JOHN ASHCROFT, Attorney General, and THOMAS RIDGE, Secretary, Department of Homeland Security Respondents.

The opinion of the court was delivered by: MARILYN PATEL, Chief Judge, District


On November 15, 2004 petitioners Jesus Quintero-Ortega and Hilda Alberto-Quintero filed an emergency motion to stay removal and writ of habeas corpus. They allege that their immigration removal proceedings before the Executive Office of Immigration Review, the Board of Immigration Appeals, and the Ninth Circuit Court of Appeals violated the due process clause of the Fifth Amendment on the basis of ineffective assistance of counsel. They allege that they were prejudiced by the failings of their attorneys to file two visa petitions suitable for their circumstances and to advise them of the conditions of their eligibility for voluntary departure. Petitioners assert this court's jurisdiction under 28 U.S.C. sections 2241 and 1331. Now before the court are the Quinteros' petition for a writ of habeas corpus and a stay of deportation. Following a hearing on the petition and a request for supplemental filings, and having considered the parties' arguments and submissions, the court enters the following memorandum and order.


  After more than ten years in the United States, in January or February of 2001, the Quinteros approached attorney Miguel Gadda for assistance with adjustment of their immigration status. Quinteros' November 6, 2004 Dec., ¶ 1. They inquired about the possibility of filing a visa petition through Hilda Alberto-Quintero's sister, a United States citizen, but Gadda informed petitioners that their marriage barred Hilda Alberto-Quintero's eligibility for such an application. Id. at ¶ 2. Gadda advised petitioners to file a ten-year hardship petition instead. Id. Gadda then proceeded to ignore petitioners' application for approximately one year. Id. at ¶ 3. Unbeknownst to the Quinteros at that time, Gadda was ordered inactive by the California bar in 2001 and eventually disbarred in 2003.*fn2 See Stebley Dec., Exh. G. In 2002, Gadda's office referred the Quinteros to attorney Bruce Wong. Id. By that point a key deadline in April had passed, and Wong advised the Quinteros against the family-based petition. Id. Neither attorney ever raised the possibility of a labor certification petition. Id. at ¶ 2, 3. Such a certification has since been filed on Jesus Quintero-Ortega's behalf. Stebley Dec., Exh. K.

——

## Exercises
1. Check each statement against the court opinion on the Quinteros' petition. Please answer yes if it agrees or no if it does not, and quote the deciding words exactly.
(a) The emergency motion to stay removal was filed on November 15, 2004.
(b) Gadda was disbarred in 2001.
(c) One of the two attorneys brought up a labor certification petition with the Quinteros.
2. Use the court opinion on the Quinteros' petition to answer these short questions.
(a) Which chief judge delivered the opinion?
(b) Under which sections of 28 U.S.C. do the petitioners assert the court's jurisdiction?
(c) To which attorney did Gadda's office refer the Quinteros in 2002?

## Material provided
——

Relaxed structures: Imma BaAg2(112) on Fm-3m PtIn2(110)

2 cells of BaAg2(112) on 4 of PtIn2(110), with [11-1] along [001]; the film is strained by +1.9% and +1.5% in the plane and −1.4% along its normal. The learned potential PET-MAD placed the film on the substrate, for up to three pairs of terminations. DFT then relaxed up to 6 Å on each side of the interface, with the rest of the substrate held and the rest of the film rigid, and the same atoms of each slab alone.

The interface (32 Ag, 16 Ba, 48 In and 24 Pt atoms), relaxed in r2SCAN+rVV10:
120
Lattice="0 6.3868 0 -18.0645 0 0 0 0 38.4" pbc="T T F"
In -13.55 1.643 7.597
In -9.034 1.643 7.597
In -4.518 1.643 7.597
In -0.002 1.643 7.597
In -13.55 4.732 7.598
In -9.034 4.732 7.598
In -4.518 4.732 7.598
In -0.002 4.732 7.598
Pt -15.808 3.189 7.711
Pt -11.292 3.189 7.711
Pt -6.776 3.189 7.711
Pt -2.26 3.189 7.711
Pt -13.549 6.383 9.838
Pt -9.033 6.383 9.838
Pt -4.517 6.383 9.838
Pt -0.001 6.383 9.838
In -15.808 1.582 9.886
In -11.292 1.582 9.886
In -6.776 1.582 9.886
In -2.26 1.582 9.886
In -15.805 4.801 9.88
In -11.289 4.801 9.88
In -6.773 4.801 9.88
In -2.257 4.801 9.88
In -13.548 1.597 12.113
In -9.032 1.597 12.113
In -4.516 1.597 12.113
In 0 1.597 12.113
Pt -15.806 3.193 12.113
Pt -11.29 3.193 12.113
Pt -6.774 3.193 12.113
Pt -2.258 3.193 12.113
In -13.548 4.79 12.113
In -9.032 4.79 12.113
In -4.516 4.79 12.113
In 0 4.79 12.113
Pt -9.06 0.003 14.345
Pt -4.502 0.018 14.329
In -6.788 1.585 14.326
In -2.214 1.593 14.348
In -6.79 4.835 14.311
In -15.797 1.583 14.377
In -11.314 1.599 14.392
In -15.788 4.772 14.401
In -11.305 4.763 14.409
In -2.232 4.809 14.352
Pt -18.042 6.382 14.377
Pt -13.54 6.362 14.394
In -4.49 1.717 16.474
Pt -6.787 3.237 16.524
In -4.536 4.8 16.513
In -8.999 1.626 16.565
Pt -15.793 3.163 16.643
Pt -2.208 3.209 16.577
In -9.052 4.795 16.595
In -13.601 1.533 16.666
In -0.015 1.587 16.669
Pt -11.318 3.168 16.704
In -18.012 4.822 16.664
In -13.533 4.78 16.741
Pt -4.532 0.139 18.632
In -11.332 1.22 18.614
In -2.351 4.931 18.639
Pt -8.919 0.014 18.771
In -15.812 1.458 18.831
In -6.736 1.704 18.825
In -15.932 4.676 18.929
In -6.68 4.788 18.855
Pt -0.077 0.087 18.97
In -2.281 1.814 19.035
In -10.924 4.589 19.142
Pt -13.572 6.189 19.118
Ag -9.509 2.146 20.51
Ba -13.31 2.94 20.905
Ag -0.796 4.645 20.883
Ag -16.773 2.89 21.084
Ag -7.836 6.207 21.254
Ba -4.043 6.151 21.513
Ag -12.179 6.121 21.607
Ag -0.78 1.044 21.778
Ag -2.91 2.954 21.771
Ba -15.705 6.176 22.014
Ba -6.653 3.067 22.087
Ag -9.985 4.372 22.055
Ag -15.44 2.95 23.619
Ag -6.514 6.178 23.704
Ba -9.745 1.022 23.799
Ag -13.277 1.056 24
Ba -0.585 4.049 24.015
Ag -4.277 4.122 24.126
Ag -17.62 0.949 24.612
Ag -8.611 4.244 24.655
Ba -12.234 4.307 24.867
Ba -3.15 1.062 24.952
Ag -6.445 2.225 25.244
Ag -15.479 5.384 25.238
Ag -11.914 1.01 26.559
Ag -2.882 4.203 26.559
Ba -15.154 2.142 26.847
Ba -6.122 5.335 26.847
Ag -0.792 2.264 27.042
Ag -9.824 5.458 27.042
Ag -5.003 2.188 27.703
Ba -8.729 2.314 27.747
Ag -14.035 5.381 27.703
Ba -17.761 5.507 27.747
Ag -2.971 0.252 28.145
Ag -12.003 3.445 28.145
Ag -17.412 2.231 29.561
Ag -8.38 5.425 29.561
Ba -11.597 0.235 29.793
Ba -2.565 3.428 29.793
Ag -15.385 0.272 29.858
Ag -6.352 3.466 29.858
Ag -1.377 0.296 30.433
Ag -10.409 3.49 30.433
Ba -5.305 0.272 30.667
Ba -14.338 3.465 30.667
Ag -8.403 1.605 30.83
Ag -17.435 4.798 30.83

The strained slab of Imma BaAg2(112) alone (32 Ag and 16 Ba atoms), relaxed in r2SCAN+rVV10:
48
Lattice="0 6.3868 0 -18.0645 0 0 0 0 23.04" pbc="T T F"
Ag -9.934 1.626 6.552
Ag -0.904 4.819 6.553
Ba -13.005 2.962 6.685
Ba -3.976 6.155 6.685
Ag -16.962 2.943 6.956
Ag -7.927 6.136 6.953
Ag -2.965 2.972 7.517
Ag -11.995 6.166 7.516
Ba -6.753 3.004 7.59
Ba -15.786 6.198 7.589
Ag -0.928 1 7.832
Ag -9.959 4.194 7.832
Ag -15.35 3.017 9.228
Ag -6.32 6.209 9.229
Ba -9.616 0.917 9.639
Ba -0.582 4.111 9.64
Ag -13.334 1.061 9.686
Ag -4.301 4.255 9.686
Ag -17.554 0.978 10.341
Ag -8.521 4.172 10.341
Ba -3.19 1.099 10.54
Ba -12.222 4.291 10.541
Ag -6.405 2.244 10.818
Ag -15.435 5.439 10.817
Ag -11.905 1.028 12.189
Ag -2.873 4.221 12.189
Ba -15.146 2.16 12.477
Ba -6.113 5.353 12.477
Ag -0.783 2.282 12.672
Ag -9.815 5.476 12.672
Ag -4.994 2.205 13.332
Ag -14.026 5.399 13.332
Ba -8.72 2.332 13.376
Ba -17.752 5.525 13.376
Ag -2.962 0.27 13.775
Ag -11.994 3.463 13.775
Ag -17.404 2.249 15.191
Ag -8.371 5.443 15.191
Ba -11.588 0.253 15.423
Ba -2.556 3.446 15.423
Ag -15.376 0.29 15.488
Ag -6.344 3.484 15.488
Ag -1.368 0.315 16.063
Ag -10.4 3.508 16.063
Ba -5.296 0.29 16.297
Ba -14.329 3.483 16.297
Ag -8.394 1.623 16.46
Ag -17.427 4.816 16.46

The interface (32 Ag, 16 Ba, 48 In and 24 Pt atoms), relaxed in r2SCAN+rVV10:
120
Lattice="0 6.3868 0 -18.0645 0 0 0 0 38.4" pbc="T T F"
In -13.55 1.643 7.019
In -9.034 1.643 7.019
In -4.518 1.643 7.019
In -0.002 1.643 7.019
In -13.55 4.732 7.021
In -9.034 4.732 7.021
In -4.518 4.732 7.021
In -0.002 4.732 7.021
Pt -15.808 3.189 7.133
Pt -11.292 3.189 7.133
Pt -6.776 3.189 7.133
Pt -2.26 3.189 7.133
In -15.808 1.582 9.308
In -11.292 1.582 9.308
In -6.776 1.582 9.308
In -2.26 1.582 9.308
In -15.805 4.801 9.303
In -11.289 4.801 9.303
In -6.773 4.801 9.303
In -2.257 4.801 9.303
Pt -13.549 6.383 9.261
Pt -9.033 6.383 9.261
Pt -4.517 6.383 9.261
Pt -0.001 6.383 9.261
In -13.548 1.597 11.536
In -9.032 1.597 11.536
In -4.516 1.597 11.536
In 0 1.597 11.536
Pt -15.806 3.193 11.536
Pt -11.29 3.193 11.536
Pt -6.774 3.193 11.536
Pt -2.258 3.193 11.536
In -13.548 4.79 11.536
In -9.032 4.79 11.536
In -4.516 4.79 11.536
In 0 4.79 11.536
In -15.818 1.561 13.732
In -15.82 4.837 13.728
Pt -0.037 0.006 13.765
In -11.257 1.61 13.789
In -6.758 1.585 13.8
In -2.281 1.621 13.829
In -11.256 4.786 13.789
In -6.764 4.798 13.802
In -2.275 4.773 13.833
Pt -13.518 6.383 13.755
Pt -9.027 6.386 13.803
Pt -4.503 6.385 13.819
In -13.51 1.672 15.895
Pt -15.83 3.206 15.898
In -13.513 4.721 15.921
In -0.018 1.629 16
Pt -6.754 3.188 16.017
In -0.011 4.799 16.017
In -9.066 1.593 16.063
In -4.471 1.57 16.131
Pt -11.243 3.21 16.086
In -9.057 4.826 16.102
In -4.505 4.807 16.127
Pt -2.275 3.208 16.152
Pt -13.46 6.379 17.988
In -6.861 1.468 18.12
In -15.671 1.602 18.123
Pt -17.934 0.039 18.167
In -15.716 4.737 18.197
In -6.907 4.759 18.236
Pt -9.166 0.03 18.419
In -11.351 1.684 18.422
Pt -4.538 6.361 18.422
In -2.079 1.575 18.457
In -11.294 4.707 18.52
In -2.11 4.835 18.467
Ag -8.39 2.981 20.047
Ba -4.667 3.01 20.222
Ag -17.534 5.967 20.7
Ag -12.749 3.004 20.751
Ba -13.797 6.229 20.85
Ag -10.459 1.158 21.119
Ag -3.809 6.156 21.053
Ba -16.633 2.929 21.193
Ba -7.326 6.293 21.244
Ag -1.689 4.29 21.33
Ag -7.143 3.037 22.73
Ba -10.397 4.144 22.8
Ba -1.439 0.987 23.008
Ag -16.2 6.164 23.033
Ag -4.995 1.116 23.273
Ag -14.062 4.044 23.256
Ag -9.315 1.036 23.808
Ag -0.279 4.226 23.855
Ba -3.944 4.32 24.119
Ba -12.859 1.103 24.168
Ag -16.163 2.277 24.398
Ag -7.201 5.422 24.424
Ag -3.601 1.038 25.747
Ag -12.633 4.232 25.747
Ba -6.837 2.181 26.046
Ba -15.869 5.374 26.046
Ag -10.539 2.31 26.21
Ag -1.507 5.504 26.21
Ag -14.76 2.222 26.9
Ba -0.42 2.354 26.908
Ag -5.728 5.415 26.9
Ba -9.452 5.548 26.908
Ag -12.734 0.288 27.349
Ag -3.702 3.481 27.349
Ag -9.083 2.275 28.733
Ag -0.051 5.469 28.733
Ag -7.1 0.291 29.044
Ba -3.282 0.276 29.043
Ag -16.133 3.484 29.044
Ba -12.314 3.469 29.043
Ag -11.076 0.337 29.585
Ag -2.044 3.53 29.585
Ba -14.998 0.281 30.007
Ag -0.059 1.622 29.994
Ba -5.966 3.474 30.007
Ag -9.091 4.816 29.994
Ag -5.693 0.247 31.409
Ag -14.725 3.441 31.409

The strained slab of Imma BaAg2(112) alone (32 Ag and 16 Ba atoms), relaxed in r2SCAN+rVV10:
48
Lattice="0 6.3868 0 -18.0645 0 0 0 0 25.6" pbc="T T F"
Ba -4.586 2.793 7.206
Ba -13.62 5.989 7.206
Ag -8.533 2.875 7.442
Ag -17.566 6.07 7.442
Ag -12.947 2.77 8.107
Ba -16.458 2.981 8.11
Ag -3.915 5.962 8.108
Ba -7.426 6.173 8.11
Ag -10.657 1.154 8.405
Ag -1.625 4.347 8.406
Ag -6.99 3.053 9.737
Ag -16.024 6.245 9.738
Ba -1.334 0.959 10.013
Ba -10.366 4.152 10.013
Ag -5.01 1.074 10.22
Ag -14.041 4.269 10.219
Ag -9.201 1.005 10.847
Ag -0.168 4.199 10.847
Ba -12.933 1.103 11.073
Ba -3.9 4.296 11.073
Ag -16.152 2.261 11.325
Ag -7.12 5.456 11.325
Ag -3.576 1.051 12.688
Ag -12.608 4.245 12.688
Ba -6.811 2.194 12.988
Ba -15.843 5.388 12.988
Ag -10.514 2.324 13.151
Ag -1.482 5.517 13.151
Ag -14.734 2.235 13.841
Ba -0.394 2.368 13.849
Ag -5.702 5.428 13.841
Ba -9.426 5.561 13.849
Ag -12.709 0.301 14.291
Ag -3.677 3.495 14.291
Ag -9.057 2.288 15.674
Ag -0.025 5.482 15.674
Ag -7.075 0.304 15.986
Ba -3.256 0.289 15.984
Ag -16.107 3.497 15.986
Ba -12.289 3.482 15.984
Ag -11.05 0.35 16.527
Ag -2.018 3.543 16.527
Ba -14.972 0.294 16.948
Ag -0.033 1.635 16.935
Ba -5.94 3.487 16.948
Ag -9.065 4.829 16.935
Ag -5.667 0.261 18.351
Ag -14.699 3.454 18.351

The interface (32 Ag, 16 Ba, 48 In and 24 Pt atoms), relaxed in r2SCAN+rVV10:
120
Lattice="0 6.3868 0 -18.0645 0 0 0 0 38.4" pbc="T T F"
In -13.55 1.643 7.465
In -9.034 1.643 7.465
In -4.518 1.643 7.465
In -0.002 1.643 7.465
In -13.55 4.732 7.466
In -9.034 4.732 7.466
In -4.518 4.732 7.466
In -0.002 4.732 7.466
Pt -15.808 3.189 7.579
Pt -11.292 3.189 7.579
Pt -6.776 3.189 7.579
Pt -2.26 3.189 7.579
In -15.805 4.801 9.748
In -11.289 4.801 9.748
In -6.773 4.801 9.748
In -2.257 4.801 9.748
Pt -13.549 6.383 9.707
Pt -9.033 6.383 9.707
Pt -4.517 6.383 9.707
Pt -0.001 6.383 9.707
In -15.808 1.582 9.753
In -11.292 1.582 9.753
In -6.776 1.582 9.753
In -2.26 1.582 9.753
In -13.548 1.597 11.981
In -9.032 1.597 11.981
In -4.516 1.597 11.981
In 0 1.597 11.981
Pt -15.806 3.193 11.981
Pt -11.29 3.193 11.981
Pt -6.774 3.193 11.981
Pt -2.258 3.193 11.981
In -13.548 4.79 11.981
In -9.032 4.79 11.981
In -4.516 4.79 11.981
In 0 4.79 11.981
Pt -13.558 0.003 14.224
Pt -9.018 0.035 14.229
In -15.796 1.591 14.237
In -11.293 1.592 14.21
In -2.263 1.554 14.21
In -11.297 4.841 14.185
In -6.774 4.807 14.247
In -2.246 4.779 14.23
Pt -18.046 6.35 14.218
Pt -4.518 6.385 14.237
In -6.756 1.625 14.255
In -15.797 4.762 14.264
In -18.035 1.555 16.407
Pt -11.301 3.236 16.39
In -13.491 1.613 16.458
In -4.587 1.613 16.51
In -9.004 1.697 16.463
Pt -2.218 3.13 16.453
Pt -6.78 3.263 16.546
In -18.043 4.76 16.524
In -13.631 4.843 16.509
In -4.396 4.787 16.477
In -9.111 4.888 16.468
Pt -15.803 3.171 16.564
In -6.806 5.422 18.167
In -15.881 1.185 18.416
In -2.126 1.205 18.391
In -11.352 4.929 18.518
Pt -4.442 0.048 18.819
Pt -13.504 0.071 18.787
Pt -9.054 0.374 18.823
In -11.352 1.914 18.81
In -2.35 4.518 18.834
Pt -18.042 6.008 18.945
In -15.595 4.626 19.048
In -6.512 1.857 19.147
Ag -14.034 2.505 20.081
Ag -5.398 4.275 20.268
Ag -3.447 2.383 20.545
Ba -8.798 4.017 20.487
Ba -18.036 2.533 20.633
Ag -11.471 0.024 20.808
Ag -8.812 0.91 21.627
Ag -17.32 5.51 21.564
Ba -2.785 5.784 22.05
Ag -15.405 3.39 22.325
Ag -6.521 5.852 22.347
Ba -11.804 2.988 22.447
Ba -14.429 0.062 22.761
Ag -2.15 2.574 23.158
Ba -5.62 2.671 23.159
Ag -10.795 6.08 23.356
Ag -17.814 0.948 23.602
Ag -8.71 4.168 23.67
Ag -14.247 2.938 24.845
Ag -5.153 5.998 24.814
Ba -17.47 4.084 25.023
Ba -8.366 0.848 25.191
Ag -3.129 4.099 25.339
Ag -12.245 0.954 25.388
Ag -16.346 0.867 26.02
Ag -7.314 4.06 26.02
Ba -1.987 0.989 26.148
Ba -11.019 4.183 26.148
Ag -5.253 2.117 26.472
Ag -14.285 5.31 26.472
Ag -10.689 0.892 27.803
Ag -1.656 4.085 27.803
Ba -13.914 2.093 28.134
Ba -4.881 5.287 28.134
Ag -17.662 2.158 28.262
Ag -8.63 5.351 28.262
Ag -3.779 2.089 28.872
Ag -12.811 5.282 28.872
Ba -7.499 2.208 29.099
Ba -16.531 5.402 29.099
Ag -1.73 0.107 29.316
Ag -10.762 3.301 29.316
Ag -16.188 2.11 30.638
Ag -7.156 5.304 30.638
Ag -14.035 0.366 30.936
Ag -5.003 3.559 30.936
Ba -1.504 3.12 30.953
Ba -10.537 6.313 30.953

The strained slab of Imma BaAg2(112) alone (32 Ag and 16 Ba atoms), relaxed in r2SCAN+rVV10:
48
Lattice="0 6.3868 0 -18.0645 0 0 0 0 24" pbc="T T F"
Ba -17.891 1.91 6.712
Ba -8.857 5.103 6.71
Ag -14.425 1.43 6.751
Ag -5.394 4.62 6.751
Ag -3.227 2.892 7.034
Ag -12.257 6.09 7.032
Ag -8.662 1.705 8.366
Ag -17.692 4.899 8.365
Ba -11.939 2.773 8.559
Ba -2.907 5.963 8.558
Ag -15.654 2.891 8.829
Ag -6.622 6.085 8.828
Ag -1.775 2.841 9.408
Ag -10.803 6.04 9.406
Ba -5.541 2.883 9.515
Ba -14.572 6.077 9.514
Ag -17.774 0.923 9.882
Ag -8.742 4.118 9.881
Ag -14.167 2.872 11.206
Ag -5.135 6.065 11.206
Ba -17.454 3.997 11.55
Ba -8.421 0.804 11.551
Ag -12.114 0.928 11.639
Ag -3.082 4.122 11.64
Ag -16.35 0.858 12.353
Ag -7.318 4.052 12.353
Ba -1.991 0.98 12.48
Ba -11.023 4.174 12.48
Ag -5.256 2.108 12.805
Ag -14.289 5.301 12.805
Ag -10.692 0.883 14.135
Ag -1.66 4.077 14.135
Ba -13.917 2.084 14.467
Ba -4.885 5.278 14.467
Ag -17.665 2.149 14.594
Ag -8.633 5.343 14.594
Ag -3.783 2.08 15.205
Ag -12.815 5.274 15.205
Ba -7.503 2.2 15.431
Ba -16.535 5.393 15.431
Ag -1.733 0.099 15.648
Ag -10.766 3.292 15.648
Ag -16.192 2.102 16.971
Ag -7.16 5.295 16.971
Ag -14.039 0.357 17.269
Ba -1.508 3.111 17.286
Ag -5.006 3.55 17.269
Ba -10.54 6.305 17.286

——

## Solutions in order
1.
(a) Yes: "On November 15, 2004 petitioners Jesus Quintero-Ortega and Hilda Alberto-Quintero filed an emergency motion to stay removal"
(b) No: "ordered inactive by the California bar in 2001 and eventually disbarred in 2003"
(c) No: "Neither attorney ever raised the possibility of a labor certification petition."

2.
(a) Marilyn Patel
(b) Sections 2241 and 1331
(c) Bruce Wong